As I walked out the door on my way to run errands the other day, I noticed a pile of library books waiting to be returned. I grabbed them, stuffed them in my tote bag (ok, fine, Patrick: I "gently placed them" in my tote bag) and worked in a stop at the library in between grocery stops.
When I say a pile, I really do mean a pile. Lots of books. Heavy books. Hardcovers. The sort that--inevitably--get dropped all over the floor, right next to the book return, disturbing the dusty, midday quiet of the library. The lady working at the desk flinched and tried not to look too pained as I cleaned up my mess. I gave her a smile and a clumsy nod and promptly tripped over a floor mat. She watched me walk across the room as though expecting me to start flinging books off the shelves. Because I'm a spaz, I hid behind the first shelf I came to. (Have I mentioned that I get really embarrassed sometimes, and for no good reason? Seriously, dropping a pile of library books and stumbling is nothing compared to the graceful stunts I pull on a daily basis.) I chose a couple of books at random and went to check out, trying to act as normal as possible. "Is that all?" the librarian asked. "Only three? But you brought back such a large pile. Ah yes, and you have $4.50 in fines."
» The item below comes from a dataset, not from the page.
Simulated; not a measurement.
{"formula": "Rb2KScF6", "space_group": "Fm-3m", "property": "orbital make-up of the electronic states", "method": {"name": "r²SCAN, with Löwdin's projections of the states", "program": "our DFT code", "known_error": "In our tests on 61 crystals, our DFT code and VASP agreed within 0.05 eV on a centre and 1 point on a share nine times in ten, but another choice of orbitals often changes a share by 10 to 60% of itself, and typically moves a centre by 0.1 eV, or by 0.3 for an early metal's d and 0.7 for a metal's p."}, "notes": ["Our DFT code projects the states on free atoms' orbitals, made orthogonal by Löwdin's method, and our own script averages over energy, so counts and shares are approximate.", "A shell's centre is the mean energy of the middle 80% of its filled states, over all its element's atoms, and its marks are the means around their 10% and 90% points. Its count includes its share of the bonds, so a formally empty shell has one too.", "What a shell has below the lowest energy that is counted, as in the 2s bands of N, O and F, is left out, so its count can be short.", "Energies are from the valence-band top, and states are counted down to −12 eV, or −17 for Rb 4p and K 3p. A shell may have gaps between its marks, so its centre is a mean and needn't be a level. Weight in a distant band can pull a mark far out, and the centre too.", "The shares of the highest filled and the lowest empty state are means over any states that are degenerate with them. Those within 0.3 eV can differ, since a flatter band nearby can outweigh that state.", "The d shell of Sc is wide enough to take in part of the neighbours' states, so its weight in the filled states can be too high.", "These states are calculated without spin–orbit coupling, which would split Rb 4p.", "The remaining notes are on the crystal's structure and ground state.", "A real form can lie above another if it is made at high pressure or temperature. DFT can also misrank two forms, as r²SCAN puts rutile above anatase, and hcp Co above bcc.", "The gap of a halide in r²SCAN is typically 25 to 35% too narrow, by our tests."], "caution": "Some of these results are doubtful; see the notes after them.", "structure": {"cell": {"a": 9.021}, "sites": [["Rb", "8c", 0.25, 0.25, 0.25], ["K", "4a", 0, 0, 0], ["Sc", "4b", 0.5, 0.5, 0.5], ["F", "24e", 0.2771, 0, 0]], "relaxed_in": "r²SCAN", "starting_structure": "a measured one from the Crystallography Open Database"}, "values": {"filled_shells": {"Rb 4p": {"electrons_per_atom": 6.0, "centre_eV": -7.17, "lower_mark_eV": -7.2, "upper_mark_eV": -7.1}, "K 3p": {"electrons_per_atom": 6.0, "centre_eV": -8.73, "lower_mark_eV": -8.8, "upper_mark_eV": -8.6}, "Sc 3d": {"electrons_per_atom": 1.1, "centre_eV": -1.45, "lower_mark_eV": -1.7, "upper_mark_eV": -1.3}, "F 2p": {"electrons_per_atom": 5.7, "centre_eV": -0.79, "lower_mark_eV": -1.6, "upper_mark_eV": -0.1}}, "shares_within_0.3_eV_of_the_valence_band_top_percent": {"F 2p": 99, "the rest": 1}, "shares_within_0.3_eV_of_the_conduction_band_bottom_percent": {"F 2p": 1, "the rest": 99}, "shares_of_the_highest_filled_state_percent": {"F 2p": 100}, "shares_of_the_lowest_empty_state_percent": {"the rest": 100}}, "ground_state": {"method": "r²SCAN", "program": "our DFT code", "energy_above_hull_meV_per_atom": 10, "magnetic_order": "none"}, "notes_on_the_results": {"notes": ["The highest energy at which Rb 4p holds most of the states is −7.06 eV, and the next band begins 5.25 eV above that. The highest energy at which K 3p holds most of the states is −8.66 eV, and the next band begins 1.35 eV above that.", "The rest of the states lies in shells that aren't named, such as most elements' outer s, or in no orbital, as between the atoms. At the conduction-band bottom it is so large that the named shells are a poor description. Most metals' empty p shells aren't projected on, so their neighbours' counts and shares take in part of that weight.", "The remaining notes are on the crystal's structure and ground state.", "The crystal lies 10 meV per atom above another structure of this formula, a measured one (COD 4030834) in space group P2_1/c."]}, "run_times": {"this_property": ["Our DFT code, r²SCAN single point with density of states (10 atoms, 5×5×5 k-mesh, 11×11×11 k-mesh for the density of states): 6 s on 16 vCPUs (AMD EPYC)."]}}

Apparently, the shelf behind which I had been hiding was part of the "serious(ly painful) literature" section, because I ended up checking out some Solzhenitsyn and two Thomas Hardy novels. I detest Hardy. Reading "Jude the Obscure" was one of the more disagreeable literary experiences of my life. And Solzhenitsyn? I know very little about him, beyond the fact that being able to spell his name feels like an accomplishment. He looks interesting enough, but as I sit here wanting something to read before bed, I'm not really sure that stories from a Soviet work camp are going to cut it. At least all three books are trade paperbacks and won't make too much noise when I drop them in front of the book return.